Carnival of Souls (1962)
— I have to warn you that the music of this movie eventually becomes so overbearing that it drives you mad. I know it’s intentional, and that it’s what the director wanted, but I wish there was a way to watch this film with just the music turned down, because it’s hard to hear the dialog, which feels like it must be important. (‘Truth is, though, this movie is best for its visuals.)
The Haunting (Great Britain 1963)
— The real charm of this film is its lack of special effects. Watch for a long scene, involving wallpaper, that is all about camera work and oh-so-earnest acting by Julie Harris.
Rosemary’s Baby (USA, 1968)
— Special acknowledgment for best performance by a classic board game: Scrabble.

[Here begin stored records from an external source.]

First-principles data

| crystal | space group | system | theory | calculated smallest direct gap [eV] | expt. |
|---|---|---|---|---|---|
| B1 GaN | - | - | LDA+SOC | 2.822 | GaN (wurtzite, P63mc): band gap 3.4 eV (optical) |
| Ga3AlP3As | Amm2 | +2.4% uniaxial strain along [100] | PBE0@PBE | 2.544 | - |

TlLuS2 (thallium lutetium sulfide) in R-3m; r²SCAN+rVV10; net moment: 0.0 μB/atom
Y2BrCl5 in Cm; r²SCAN+rVV10; energy of formation: -2.6 eV/atom
niccolite (NiAs); r²SCAN+rVV10; net moment: 0.0 μB/atom
POIBr2 in P-1; rev-vdW-DF2; energy of formation: -0.7 eV/atom
RuPSe in P2_1/c; DFT-PBEsol; net moment: 0.0 μB/atom
TiIrSi in Pnma; DFT-PBE; density: 10.11 g/cm³; energy above competing phases: -230 meV/atom; cohesive energy: 6.72 eV/atom; states at Fermi level: 0.82 per eV per atom
PaSbAs in P4/nmm; DFT-r2SCAN; energy of formation: -0.8 eV/atom
Na3AuTe2 (sodium gold telluride) in R-3c; DFT-HSE06; theoretical least direct gap: 3.11 eV
Fe4CoIr3 in P4/mmm; DFT-r2SCAN; density: 13.73 g/cm³; energy above competing phases: 31 meV/atom; cohesive energy: 5.77 eV/atom; states at Fermi level: 0.43 per eV per atom
CaMn3Fe3P4 (calcium manganese iron phosphide) in P-6m2; DFT-PBE; net moment: 0.7 μB/atom
CeRe4Al2 intermetallic in Cmmm; DFT-PBE; largest atomic moment: 0.34 μB; magnetisation: 0.00 T; size of the spin polarisation at Fermi level: 0.0 %; lead of parallel spins over the best other order: -1 meV per magnetic atom
K2AlH5 (potassium aluminum hydride) in P4/mmm; DFT-HSE06; theoretical band gap: 3.3 eV
Li2MoO4 (lithium molybdenum oxide) in I4/mmm; DFT-r2SCAN; volume: 17 Å³/atom; vs experiment: Li2MoO4 (R-3): volume 13.49 Å³/atom (150 K, diffraction)
B2SeS2 in Cm; DFT-HSE06; theoretical least direct gap: 2.20 eV
SmAg3(PO4)3 in Fm-3c; DFT-r2SCAN; volume: 14 Å³/atom
TlAgOF2 in Pnma; DFT-PBE; density: 7.75 g/cm³; energy above competing phases: 11 meV/atom; cohesive energy: 3.08 eV/atom; states at Fermi level: 0.16 per eV per atom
Q: What does DFT-PBEsol give for Cd<sub>2</sub>MnZnTe<sub>4</sub> in Cm, monoclinic (under uniaxial strain of +3% in the [100] direction)?
A: The longest Mn bond length in the first coordination shell is 2.726 Å and the average transverse strain is -0.892 %.

Q: What does DFT-PBE give for MnGe<sub>3</sub>S<sub>2</sub>Se<sub>2</sub> in Imm2, orthorhombic (biaxially strained by -3% in the (001) plane)?
A: The longest Mn bond length in the first coordination shell is 2.929 Å and the relative change in the (001) interplanar spacing is 1.189 %.

Task: estimate the DFT-PBEsol result for MnCoFe<sub>6</sub> in Pmm2, orthorhombic (P = 16 GPa).
Answer: longest Mn bond length in the first coordination shell 2.413 Å and ΔV/V<sub>0</sub> -4.429 %

Q: What does DFT-PBEsol give for W<sub>3</sub>MnCo<sub>4</sub>P<sub>4</sub> in Pm, monoclinic (biaxially strained by +0.8% in the (010) plane)?
A: The longest Mn bond length in the first coordination shell is 2.523 Å.

Task: estimate the DFT-PBE result for MnNiCl4 in Cmmm.
Answer: longest Mn bond length in the first coordination shell 2.547 Å

Q: What does DFT-PBEsol give for NiMn in Amm2, orthorhombic (P = 15 GPa)?
A: The longest Mn bond length in the first coordination shell is 2.436 Å and the ΔV/V<sub>0</sub> is -6.748 %.

Task: estimate the DFT (r2SCAN) result for beta-manganese pyrovanadate in C2/m, monoclinic (biaxially strained by +3% in the (100) plane, cell otherwise fixed) (remark: doubtful).
Answer: longest Mn bond length in the first coordination shell 2.231 Å

Q: What does DFT-PBEsol give for MnPtTe<sub>2</sub> in Imm2, orthorhombic (biaxially strained by +3.6% in the (001) plane)?
A: The longest Mn bond length in the first coordination shell is 2.874 Å and the relative change in the (001) interplanar spacing is -4.013 %.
With PBE+D3(BJ), we obtain for MoW2TaS8 (space group Pmm2, orthorhombic) (+1.6% uniaxial deformation along [100]) a distance from W to its farthest first-shell neighbor of 2.421 Å and a mean transverse normal strain of -0.265 %.
Calculations on monoclinic WNiO4 (-0.75% uniaxial deformation along [001]) with DFT (PBEsol) yield a distance from W to its farthest first-shell neighbor of 2.105 Å and a mean transverse normal strain of 0.244 %.
Calculations on WZrGe4 (space group P2, monoclinic) ((001) in-plane biaxial strain of +1%) with DFT (PBE) yield a distance from W to its farthest first-shell neighbor of 2.954 Å and an out-of-plane strain normal to (001) of -0.490 %.
Calculations on WHfO4 (space group Cmmm, orthorhombic) (-1% uniaxial deformation along [001]) with DFT (r2SCAN) yield a distance from W to its farthest first-shell neighbor of 2.059 Å and a mean transverse normal strain of 0.373 %.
Compound; Symmetry; Theory; net magnetization [μB/atom]
tetragonal rubidium copper vanadium nitride (RbCuVN2); P-4m2; HSE06; 0.20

First-principles data

With r²SCAN, we obtain for Li₂LuO₄Sc (P2/c, monoclinic) (species: Li) a ΔE for Li(s) release of 3.08 eV per Li atom and a weight loss as lithium in the first decomposition step of 2.3 %.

Computed values

Task: estimate the N12 result for CaScGa (P63/mmc).
Answer: calculated band gap 0.00 eV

Computed values

rVV10 run on Co3CuAg4 (space group P3m1) finished: density of states within about 0.2 eV of the Fermi energy = 0.670 states/eV per atom, spin polarization around the Fermi energy = -52.07 %, maximum local spin moment = 1.772 μB
DFT (PBEsol) run on Sc2IrCoGa4 (space group Amm2), under biaxial strain of +2% in the (001) plane (remark: doubtful: the average over energy may be far from the value at the Fermi level itself, and can even change the other way) finished: density of states within about 0.2 eV of the Fermi energy = 0.655 states/eV per atom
Al2N3Y (P2_1/m), (100) slab, 16.7 Å film / PBE (remark: doubtful: it includes the strain energy of another functional's geometry) / γ_surf 2.82 J/m2
CN3Ti8 (Cmmm), (100) slab, 3.5 Å film / PET-OMat-S (machine-learned potential) / γ_surf 2.25 J/m2
GaAlPSb (R3m), (11-20) surface, 6.2 Å film / PET-OMat-S (machine-learned potential) / γ_surf 0.52 J/m2
Pb3S2Se (Immm), (010) slab, 9.0 Å film / LDA (remark: doubtful: it includes the strain energy of another functional's geometry) / γ_surf 0.37 J/m2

Simulation summary

CsZnBiBr6 in P312 was studied in DFT (r2SCAN) (remark: doubtful: two programs disagree under PBEsol), where its directional harmonic mean hole mass ⟨1/mh*⟩⁻¹ equals 5.612 m_0.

Calculated properties

At the DFT-HSE06 level, β-SbO2 [C2/c] shows a computed direct band gap of 3.518 eV. Experiment gives SbO2 (Pna21) a band gap of 3.26 eV (powder, UV-vis absorption at room temperature).

According to DFT-PBE, PtCuAl3 [P3m1] has a ΔHf of -0.60 eV/atom.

Picnic at Hanging Rock (Australia, 1975)
— This beautiful film tortures you sweetly by s-l-o-w-l-y meandering along, then it frustrates you by never really explaining wtf happened. If you’re anything like me, that means it will haunt you for the rest of your life. (That may be especially true if you watch it when you’re an innocent and ignorant girl of about 14.)
The Shining (USA, 1980)
— Stephen King is famously irritated by Kubrick’s interpretation of The Shining. King felt that the book was about a good man who goes bad when exposed to the duel evils of alcoholism and the Overlook Hotel itself. In the film, Jack starts out as a jerk, and he gets worse – a lot worse – mostly due to his deteriorating psychological state … which makes it perfect for this list. For the record, I agree with King; it was the hotel’s fault. (But maybe I’m biased, says the front desk clerk.)
Angel Heart (USA, 1987)
— I had to read the plot synopsis at IMDb to make sure I was remembering this movie correctly. Now I know I need to see it again, because I’d forgotten a lot of the details. In this case, that’s a good thing. This is a dense, convoluted story with one of those wonderful reveals at the end that makes you think, “Oh, now I’ve got to rethink EVERYTHING I just saw.”
Stir of Echoes (1999)
— Special acknowledgement for most troublesome in-law ever: Lisa Weil.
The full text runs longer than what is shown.